Charles Allen and Pam Dashiell
Holy Cross Neighborhood Association

In January of 2007, Holy Cross Neighborhood Association (HCNA) received funding from Mercy Corps and the Blue Moon Fund, in-kind support from the Louisiana Bucket Brigade, the Sierra Club ( the Darryl Malek-Wiley in particular) and Tulane/Xavier Center for Bioenvironmental Research and help from a host of supporters to establish a community-based center to stimulate sustainable recovery, rebuilding and civic engagement in the Holy Cross and Lower Ninth Ward neighborhoods of New Orleans.

 

The Ninth Ward Center for Sustainable Engagement and Development (CSED) works on a daily basis to help the Lower Ninth realize a vision for sustainable post-levee breaks recovery as articulated in the planning document, Sustainable Restoration: Holy Cross Historic District and Lower 9th Ward (June 2006). This plan, developed and adopted through spring 2006, lays out a comprehensive strategy for recovery with specific projects that residents wish to see developed in the community. Repopulating, restoring and sustaining natural systems, preserving resources, assuring strong storm protection and assisting community leadership are all functions of the CSED.

 

Through donations and bulk purchasing and coordination with our partners, we help residents acquire sustainable energy-efficient rebuilding materials, provide training on energy-efficient technologies and materials and facilitate access to resources. We work with a variety of organizations to stimulate appropriate development, land use and historic preservation.

 

Another focus of the CSED is the restoration of Bayou Bienvenue, the northern border of the Lower Ninth Ward. This degraded cypress tupelo swamp once offered the region critical storm surge protection and a host of ecosystem services and amenities. Protection, connection, education, environmental justice and economic development for the Lower Ninth are all outcomes of the restoration of this great natural resource as residents have embraced and pushed for the implementation of this project.

 

Facilitating civic engagement is critical to help with the enormous recovery that is still before this community. The CSED’s ultimate objective is, through working closely with other Lower Ninth Ward groups, to push for accountability from all levels of government and promote civil discourse, community involvement and strategic actions.

 

Located at 5130 Chartres Street in the back of Greater Little Zion Missionary Baptist Church, the CSED is staffed by long-time Lower Ninth Ward residents.
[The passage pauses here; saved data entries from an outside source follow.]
Pr2Pt3Ni6 (R-3c)

The starting structure is that of Sr2Au6Zn3 (R-3c), with Sr replaced by Pr, Au replaced by Ni, and Zn replaced by Pt.

VASP relaxed the atoms and the lattice in PBE, with PBE PAW potentials (Ni_pv, Pr_3, Pt), a 520 eV cutoff, Gaussian smearing of 0.1 eV and 4×4×4 k-points along the computed cell's own vectors. The spins are collinear and spin–orbit coupling is left out, so no moment has an orbital part. An atom's moment is the part within a sphere round it, so the atoms' moments needn't add up to the cell's.

Computing times, on virtual CPUs of a shared Intel Xeon server
Method | k-points | Work | Runs | Total CPU time
PBE (VASP) | 4×4×4 | 1 cell of 22 atoms, relaxed | 4 | 11 h
A total includes any relaxation, mostly from another method's geometry, and further runs for band edges, spin states, other properties or references, whose cells and meshes can differ.

The 4f electrons of Pr are frozen in the core, as in Pr³⁺, so no computed moment includes theirs. By Hund's rules the free ion has 3.2 μB, from spin and orbit together, and a crystal's field can lower that. The PBE formation energy is against the pure elements, each relaxed by the same method, and has no fitted corrections. In a test on known compounds, such values lay typically 0.05 eV per atom from measured enthalpies, and over 0.18 in one case of ten. It doesn't show whether the crystal is stable against other compounds.

The crystal is trigonal (R-3c). Its 22-atom cell in JSON:
{"lattice_angstrom": [[3.9222, 2.2645, 6.7905], [-3.9222, 2.2645, 6.7905], [0.0, -4.529, 6.7905]], "species": ["Ni", "Ni", "Ni", "Ni", "Ni", "Ni", "Ni", "Ni", "Ni", "Ni", "Ni", "Ni", "Pr", "Pr", "Pr", "Pr", "Pt", "Pt", "Pt", "Pt", "Pt", "Pt"], "fractional": [[0.4984, 0.8522, 0.2104], [0.2104, 0.4984, 0.8522], [0.8522, 0.2104, 0.4984], [0.7104, 0.3522, 0.9984], [0.9984, 0.7104, 0.3522], [0.3522, 0.9984, 0.7104], [0.5016, 0.1478, 0.7896], [0.7896, 0.5016, 0.1478], [0.1478, 0.7896, 0.5016], [0.2896, 0.6478, 0.0016], [0.0016, 0.2896, 0.6478], [0.6478, 0.0016, 0.2896], [0.9031, 0.9031, 0.9031], [0.4031, 0.4031, 0.4031], [0.0969, 0.0969, 0.0969], [0.5969, 0.5969, 0.5969], [0.5491, 0.75, 0.9509], [0.9509, 0.5491, 0.75], [0.75, 0.9509, 0.5491], [0.4509, 0.25, 0.0491], [0.0491, 0.4509, 0.25], [0.25, 0.0491, 0.4509]]}

Spin moments in μB, without the 4f electrons of Pr, in the same order of atoms:
PBE: 0.00 0.00 0.00 0.00 0.00 0.00 0.00 0.00 0.00 0.00 0.00 0.00 0.00 0.00 0.00 0.00 0.00 0.00 0.00 0.00 0.00 0.00

Property | Method and value
Net spin moment of the 22-atom cell, without the 4f electrons of Pr | PBE gives 0.00 μB
Formation energy | PBE gives −0.315 eV/atom
Volume | PBE gives 16.45 Å³ per atom

In PBE the state given has no atom with a moment of 0.1 μB or more, and no gap or one of under 0.1 eV. Its spins started with sizes of 1.5 μB on Ni. The crystal was first relaxed from a start with parallel spins, and two other patterns of signs were then tried at that geometry. Both ended with much the same moments as the first. An order that wasn't tried may lie lower. The relaxation kept the symmetry of the atoms and their starting spins. Any distortions of under 0.02 Å were then averaged out.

Orthorhombic Ca2MnNi2 from first principles

This crystal was built from Ca2MnIr2 (Immm) by replacing Ir by Ni.

The DFT code relaxed the cell in PBEsol, with the DFT code's soft PAW datasets, plane waves to 420 eV, Gaussian smearing of 0.1 eV. A copy was also relaxed with the hybrid HSE06 and the machine-learned potential MACE-MPA-0.

Computing times, on virtual CPUs of a shared AMD EPYC server
Method | k-points | One run
PBEsol | 11×11×11 | 2 min on 1 CPU
r2SCAN | 11×11×11 | 62 s on 2 CPUs
HSE06 | 9×9×9 | 50 s on 16 CPUs
MACE-MPA-0 | n/a | under 1 s on 1 CPU
PBEsol+DMFT (w2dynamics) | 10×10×10 | not given
One run is the wall time to compute the 5-atom cell from scratch, at fixed geometry with those k-points, plus any analysis of its bands, orbitals and charges, which differs between methods. DMFT's k-points and times are for primitive cells, which can have fewer atoms, and one run covers its bands and all the iterations of its loop.

The formation energy's elemental references include antiferromagnetic fcc Mn. HSE06 tends to make a metal's bands too wide and its moments too large, so a GGA is often nearer to measurement. The density of states is a broadened average over interpolated bands, and can be 20% or more from the value at the Fermi level itself. Bulk Ca2MnNi2 was computed with parallel spins. At its relaxed geometry under PBEsol, the lower of two antiparallel starts ends about 30 meV per magnetic atom lower, so the moment, gap and stability given are not the ground state's.

Formation energy (eV/atom): PBEsol gives 0.021, HSE06 gives −0.093, MACE-MPA-0 gives −0.062
Spin moment per atom (μB): PBEsol gives 0.78, HSE06 gives 0.96
Volume per atom (Å³): PBEsol gives 18.58, HSE06 gives 20.39, MACE-MPA-0 gives 19.71
Bulk modulus (GPa): PBEsol gives 63, MACE-MPA-0 gives 43
Density of states at E_F (states/eV per atom): PBEsol gives 0.76, HSE06 gives 0.36
Shear modulus (GPa): PBEsol gives 32, MACE-MPA-0 gives 27

It has no band gap in PBEsol. It has none in HSE06 either. Dynamical mean-field theory (PBEsol+DMFT in w2dynamics; U = 6 eV and J = 0.76 eV on Mn d; U = 8.5 eV and J = 0.93 eV on Ni d) describes the paramagnet at 600 K. Such results depend on U and J. The paramagnet is a bad metal, in which d electrons of Mn scatter too strongly to form quasiparticles, so it has no mass enhancement. It has unscreened d moments of up to 3.5 μB.

At 0 K, PBEsol finds no imaginary vibration at the zone centre. In PBEsol it is unstable against its elements.

The crystal is orthorhombic (Immm). Its primitive cell in extended XYZ format, in Å:
5
Lattice="-2.0101 2.6025 4.4404 2.0101 -2.6025 4.4404 2.0101 2.6025 -4.4404" pbc="T T T"
Ca 0 0 2.663
Ca 0 0 6.218
Mn 2.01 0 0
Ni 0 1.351 0
Ni 0 3.854 0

Crystal record: SrPbO3 (P63mc)

The starting structure is that of BaMnO3 (P6_3mc), with Mn replaced by Pb and Ba replaced by Sr.

How was it computed?
The geometry is from r2SCAN (our DFT code, 500 eV cutoff) under symmetry constraints. Single-point runs followed with the hybrid HSE06@PBE (GPAW). Values from PBE (Quantum ESPRESSO) follow a separate relaxation.

Computing times, on virtual CPUs of a shared Intel Xeon (Granite Rapids) server
Method | k-points | One run
r2SCAN (our DFT code) | 5×5×4 | 42 s on 1 CPU
r2SCAN (VASP) | 5×5×4 | not given
PBE (Quantum ESPRESSO) | 5×5×4 | not given
mBJ (VASP) | 5×5×4 | not given
HSE06@PBE (GPAW) | 3×3×3 | not given
One run is the wall time to compute the 10-atom cell from scratch, at fixed geometry with those k-points, plus any analysis of its bands, orbitals and charges, which differs between methods.

A machine-learned potential finds that this structure, once disturbed, distorts and gains at least 117 meV per atom. Spin-orbit coupling is left out of the properties listed below, though the crystal holds Pb.

What does the calculation predict?
Property | r2SCAN | HSE06@PBE | PBE
Band gap (eV) | 1.88 | 2.90 | 1.32
Formation energy (eV/atom) | −1.647 | n/a | −1.496
Volume per atom (Å³) | 18.60 | n/a | 20.08
Harmonic-mean electron mass (m_e) | 0.415 | n/a | n/a
Harmonic-mean hole mass (m_e) | 2.19 | n/a | n/a

In r2SCAN the gap is direct; the valence edge is mainly O p; the conduction edge is mainly O p and Pb s. mBJ in the program VASP disagrees on the harmonic-mean electron mass, giving 0.709 m_e.

What is known of its stability?
At 0 K, the machine-learned potential MACE-MPA-0 finds it unstable against strain.

Where are the atoms?
The crystal is hexagonal (P63mc). Its primitive cell in POSCAR format:
SrPbO3
1.0
6.0794 0 0
-3.0397 5.265 0
0 0 5.8111
O Sr Pb
6 2 2
Direct
0.1559 0.8441 0.6711
0.1559 0.3118 0.6711
0.6882 0.8441 0.6711
0.8441 0.1559 0.1711
0.8441 0.6882 0.1711
0.3118 0.1559 0.1711
0.6667 0.3333 0.9094
0.3333 0.6667 0.4094
0 0 0.4234
0 0 0.9234

Sr has 3 O at 2.41 Å; Pb has 6 O at 2.18 to 2.20 Å.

Warrenetta Banks is our Office Manager and Kathy Muse is our Program Coordinator. Courtesy of the Tulane/Xavier Center for Bioenvironmental Research and the Louisiana Bucket Brigade, Charles Allen and Pam Dashiell, cultivate resources and direct operations with the support of the membership and board of the Holy Cross Neighborhood Association.
The CSED initiatives have provided energy efficiency services/materials, training, opportunities for engagement and access to resources for more than 200 Lower Ninth Ward residents since January 2007. Some partners include: Alliance for Affordable Energy, Global Green USA, Make it Right, Preservation Resource Center of New Orleans, University of Colorado, University of Wisconsin, Tulane University, CRI, NTHP, Sharp Solar International, John C. Williams Architects, Southern Illinois University, Lower Ninth Ward Stakeholders Coalition among many others. For more information on the CSED or to visit or donate, please contact Warrenetta, Kathy, Charles or Pam at 504-324-9955 or write to sustainthe9@gmail.com.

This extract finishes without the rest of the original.